Today’s Economic Data and Events
16:00 India industrial production, % y/y, November. Forecast: 2.8%.
16:00 US MBA mortgage applications, week to Jan 7.
17:30 US CPI inflation, % y/y, December. Forecast: 7.0%
- A successful auction of 3yr US Treasuries helped to lift bonds overnight with the market looking ahead to 10yr auctions later today. Yields on the 2yr UST fell a bit more than 1bps to close at 0.8825% while the 10yr gave up more than 2bps to close at 1.7357%. Fed chair Jerome Powelll gave commentary at his nomination hearing at the Senate Banking Committee that the Fed’s path toward policy normalization “really should not have negative effects on the employment rate” which may give bond markets some succor that rate hikes won’t be as aggressive as have been priced in recently.

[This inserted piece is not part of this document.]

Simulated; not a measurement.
{"formula": "ZrAg2Zn", "space_group": "F-43m", "property": "orbital make-up of the electronic states", "method": {"name": "r²SCAN, with Löwdin's projections of the states", "program": "our DFT code", "known_error": "In our tests on 61 crystals, our DFT code and VASP agreed within 0.05 eV on a centre and 1 point on a share nine times in ten, but another choice of orbitals often changes a share by 10 to 60% of itself, and typically moves a centre by 0.1 eV, or by 0.3 for an early metal's d and 0.7 for a metal's p."}, "notes": ["Our DFT code projects the states on free atoms' orbitals, made orthogonal by Löwdin's method, and our own script averages over energy, so counts and shares are approximate.", "A shell's centre is the mean energy of the middle 80% of its filled states, over all its element's atoms, and its marks are the means around their 10% and 90% points. Its count includes its share of the bonds, so a formally empty shell has one too.", "In our tests against measurement (in arXiv:1505.05245 and arXiv:2007.11150), r²SCAN put the d states of Zn and Cd 1.6 to 3.2 eV too high.", "Energies are from the Fermi level, and states are counted down to −12 eV, or −17 for Zr 4d and Zn 3d. A shell may have gaps between its marks, so its centre is a mean and needn't be a level. Weight in a distant band can pull a mark far out, and the centre too.", "Densities of states are of both spins, and are converged to about 5%, except beside narrow peaks and in dips. Those at the Fermi level are averaged over about 0.1 eV, so beside a steep edge they take in its tail.", "The rest of the states lies in shells that aren't named, such as most elements' outer s, or in no orbital, as between the atoms. Most metals' empty p shells aren't projected on, so their neighbours' counts and shares take in part of that weight."], "structure": {"cell": {"a": 6.539}, "sites": [["Zr", "4a", 0, 0, 0], ["Ag", "4b", 0.5, 0.5, 0.5], ["Ag", "4c", 0.25, 0.25, 0.25], ["Zn", "4d", 0.75, 0.75, 0.75]], "relaxed_in": "r²SCAN", "starting_structure": "a calculated one from the Open Quantum Materials Database"}, "values": {"filled_shells": {"Zr 4d": {"electrons_per_atom": 3.6, "centre_eV": -1.88, "lower_mark_eV": -5.9, "upper_mark_eV": -0.3}, "Ag 4d": {"electrons_per_atom": 9.8, "centre_eV": -5.07, "lower_mark_eV": -6.1, "upper_mark_eV": -3.9}, "Zn 3d": {"electrons_per_atom": 9.9, "centre_eV": -7.39, "lower_mark_eV": -7.5, "upper_mark_eV": -7.1}}, "states_at_the_fermi_level_per_eV_per_atom": 0.39, "mean_states_per_eV_per_atom_in_ranges_from_the_fermi_level": {"−1.5 to 0 eV": 0.54, "−0.3 to 0 eV": 0.48, "0 to 0.3 eV": 0.28, "0 to 1.5 eV": 0.41}, "shares_at_the_fermi_level_percent": {"Zr 4d": 70, "Ag 4d": 8, "Zn 3d": 1, "the rest": 21}, "states_at_the_fermi_level_per_eV_per_atom_of_its_element": {"Zr 4d": 1.09, "Ag 4d": 0.062, "Zn 3d": 0.014}}, "ground_state": {"method": "r²SCAN", "program": "our DFT code", "energy_above_hull_meV_per_atom": 80, "magnetic_order": "none"}, "notes_on_the_results": {"notes": ["Within 1.5 eV of the Fermi level the density of states, per eV and atom and averaged over about 0.1 eV, is highest (1.03) at −0.60 eV. It stays above half of that from −0.83 to −0.28 eV. Within 1.5 eV of the Fermi level it is lowest (0.22) at +0.35 eV."]}, "run_times": {"this_property": ["Our DFT code, r²SCAN single point with density of states (4 atoms, 10×10×10 k-mesh, 17×17×17 k-mesh for the density of states): 16 s on 4 vCPUs (AMD EPYC)."]}}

- Outside of the US, developed market bonds were generally higher. Gilt yields slipped slightly on the 10yr, not showing much reaction to the political noise around UK prime minister Boris Johnson. In emerging market bonds, price action was relatively muted after sharper sell-offs in the last few days. Yields on 10yr Turkish government bonds ticked up 2bps to 23.45% while the same tenor South African bonds saw yields up by 3bps to 9.988%.
- In primary markets, EIG Pearl Holdings has mandated banks for investors calls ahead of an upcoming dual tranche issue. The company owns 49% of the Aramco Oil Pipelines Co. with Aramco holding the remainder.

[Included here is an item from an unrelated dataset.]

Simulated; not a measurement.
{"formula": "Tl2AgPbBr5", "space_group": "Cmc2_1", "property": "Bader charges", "method": {"name": "r²SCAN+rVV10, with Bader's analysis of the density", "program": "our DFT code", "known_error": "In our tests on over 100 crystals, our DFT code's and VASP's mean charges of an element differed by 0.01 e in the median, and by about 0.3 e at most, in perchlorates, where our DFT code's match a calculation with all the electrons."}, "notes": ["Sites are numbered by element in the order of the structure's list, and are given only where an element's atoms differ by 0.05 e or more.", "A Bader charge is not an oxidation state: in a salt it's usually smaller, and in an alloy it also counts how the atoms share the space.", "Our own script averages the atoms' charges, and gives any maximum of the density on a bond between two like atoms of a non-metal or metalloid to those atoms.", "The values leave out spin–orbit coupling.", "The remaining notes are on the crystal's structure and ground state.", "r²SCAN+rVV10 puts Cu's and Ag's filled d levels too high, so such a compound's gap is typically 1 to 2 eV too narrow, and can close.", "With spin–orbit coupling a gap in r²SCAN+rVV10 is usually too narrow, so it needn't be nearer the real one than the gap without."], "caution": "The crystal's structure or ground state is in some doubt; see the notes after the results.", "values": {"mean_charges_e": {"Tl": 0.7, "Ag": 0.47, "Pb": 1.19, "Br": -0.61}, "charges_of_unlike_sites_e": {"Br1": -0.54, "Br2": -0.63, "Br3": -0.64, "Br4": -0.64, "Br5": -0.59}, "mean_basin_volumes_Å3": {"Tl": 31.0, "Ag": 22.7, "Pb": 25.2, "Br": 35.0}}, "structure": {"cell": {"a": 4.447, "b": 18.948, "c": 13.527}, "sites": [["Tl", "4a", 0, 0.1087, 0], ["Tl", "4a", 0, 0.1252, 0.3805], ["Ag", "4a", 0, 0.4836, 0.2346], ["Pb", "4a", 0, 0.2065, 0.6814], ["Br", "4a", 0, 0.0502, 0.639], ["Br", "4a", 0, 0.2884, 0.0289], ["Br", "4a", 0, 0.3085, 0.3329], ["Br", "4a", 0, 0.3657, 0.6864], ["Br", "4a", 0, 0.4951, 0.9252]], "relaxed_in": "r²SCAN+rVV10", "starting_structure": "a calculated one from the Alexandria database"}, "ground_state": {"method": "r²SCAN+rVV10", "program": "our DFT code", "energy_above_hull_meV_per_atom": 17, "magnetic_order": "none"}, "notes_on_the_results": {"notes": ["The remaining notes are on the crystal's structure and ground state.", "The crystal's relaxation moved far from the starting structure."]}, "run_times": {"this_property": ["Our DFT code, r²SCAN+rVV10 single point with Bader charges (18 atoms, 80 k-points): 38 s on 16 vCPUs (Intel Xeon)."]}}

- Sweihan PV Power, operator of the Nour Abu Dhabi solar power generation plant, has also mandated banks for investor calls ahead of a potential issuance.
- Currency markets swung against the dollar overnight as yields ticked lower. EURUSD managed to recover all of its losses from earlier in the week and settled up 0.36% at 1.1367 while USDJPY rose slightly, closing at 115.30.

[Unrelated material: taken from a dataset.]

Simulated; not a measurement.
{"formula": "SrNi3Zn2", "space_group": "P6/mmm", "property": "plasma frequency and Fermi velocity", "method": {"name": "r²SCAN", "program": "The DFT code and BoltzTraP2 26.3.1", "known_error": "In our tests on 28 metals, its plasma frequencies missed the measured ones by 13% in the median and were mostly too high, most of all in the magnets Fe and FeSn, at 1.7 and 2.6 times the measured."}, "notes": ["BoltzTraP2 interpolated the bands from 1170 irreducible k-points. The sums over the Fermi surface are at 300 K, without spin–orbit coupling. The plasma frequency is Drude's, unscreened. All electrons are taken to have one mean free path λ, which isn't calculated. Correlations that make electrons heavier are left out."], "structure": {"cell": {"a": 5.265, "c": 3.832}, "sites": [["Sr", "1a", 0, 0, 0], ["Ni", "3g", 0.5, 0, 0.5], ["Zn", "2c", "1/3", "2/3", 0]], "relaxed_in": "r²SCAN", "starting_structure": "a calculated one from the Open Quantum Materials Database"}, "values": {"plasma_frequency_eV": 4.56, "rms_fermi_velocity_1e5_m_per_s": 5.04, "resistivity_times_mean_free_path_1e-16_ohm_m2": 13.0, "lowest_plasma_frequency_eV": 3.07, "highest_plasma_frequency_eV": 6.59, "resistivity_times_mean_free_path_along_best_axis_1e-16_ohm_m2": 7.36, "resistivity_times_mean_free_path_along_worst_axis_1e-16_ohm_m2": 21.0}, "ground_state": {"method": "r²SCAN", "program": "dft", "energy_above_hull_meV_per_atom": 8, "magnetic_order": "none"}, "notes_on_the_results": {"notes": ["The plasma frequency is 3.07 eV in the ab plane and 6.59 along c, with a root mean square of 4.56. On their own k-mesh, these sums have 0.48 states per eV and atom at the Fermi level.", "The resistivity times λ is 21.0 × 10⁻¹⁶ Ω m² in the ab plane and 7.36 along c, with a harmonic mean of 13.0."]}, "run_times": {"this_property": ["r²SCAN single point with band energies, 5 runs (6 atoms, 640 k-points): from 15 s (bands at 84 k-points) to 29 s (bands at 320 k-points) on 4 vCPUs (AMD EPYC), summing to 1.9 min.", "r²SCAN single point with band energies, 2 runs (6 atoms, 640 k-points): 9 s (bands at 468 k-points) and 16 s (bands at 1,170 k-points) on 16 vCPUs (AMD EPYC).", "BoltzTraP2, band interpolation and Boltzmann transport, 4 runs (6 atoms, 4 bands): from 6 s (84 irreducible k-points) to 16 s (1,170 irreducible k-points) on 4 vCPUs (AMD EPYC), summing to 38 s.", "Together these used 17 vCPU-minutes."]}}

- Both GBP and CHF recovered from losses earlier in the week with GBPUSD closing up 0.43% at 1.3635, its highest daily close since early November, which USDCHF added 0.4% overnight, closing at 0.9234.
- Commodity currencies rose across the board with CAD leading the pack. USDCAD fell 0.8% to 1.2575, spurred on by a strong rise in oil prices, while AUDUSD ticked up 0.56% to 0.7210 and NZDUSD added 0.35% to 0.6786.
- There was an uptick in optimism in equity indices yesterday, as markets took Powell’s testimony positively. In the US, the NASDAQ added 1.4% (but remains down -3.0% on the week), while the Dow Jones (0.5%) and the S&P 500 (0.9%) also added. That risk appetite is continuing in Asian trading so far this morning, where the Nikkei is currently up 1.9% and the Shanghai Composite 0.3%.
- In Europe yesterday the DAX was the major gainer, adding 1.0%, lagged by the CAC with a 1.0% rise and the FTSE 100 which added 0.6%.
- Within the region, the Tadwul closed up 1.5%, but the ADX (-0.3%) and the DFM (-0.7%) both closed lower.
- Oil futures closed up substantially with Brent futures added 3.5% to USD 83.72/b and WTI up 3.8% to USD 81.22/b. Data from the API showed a drop in crude inventories of around 1m bbl last week with official data from the EIA expected out later this evening. Commentary from Fed chair Jerome Powell also seemed to help commodity markets with the Fed chair saying that policy normalization without damaging the growth outlook.
- The EIA released its short-term energy outlook overnight and expects US oil production at 12.41m b/d by 2023, a record high level. For 2022, the EIA projects a larger increase in global oil supply to 101.05m b/d with the US hitting more than 12m b/d by the end of 2022.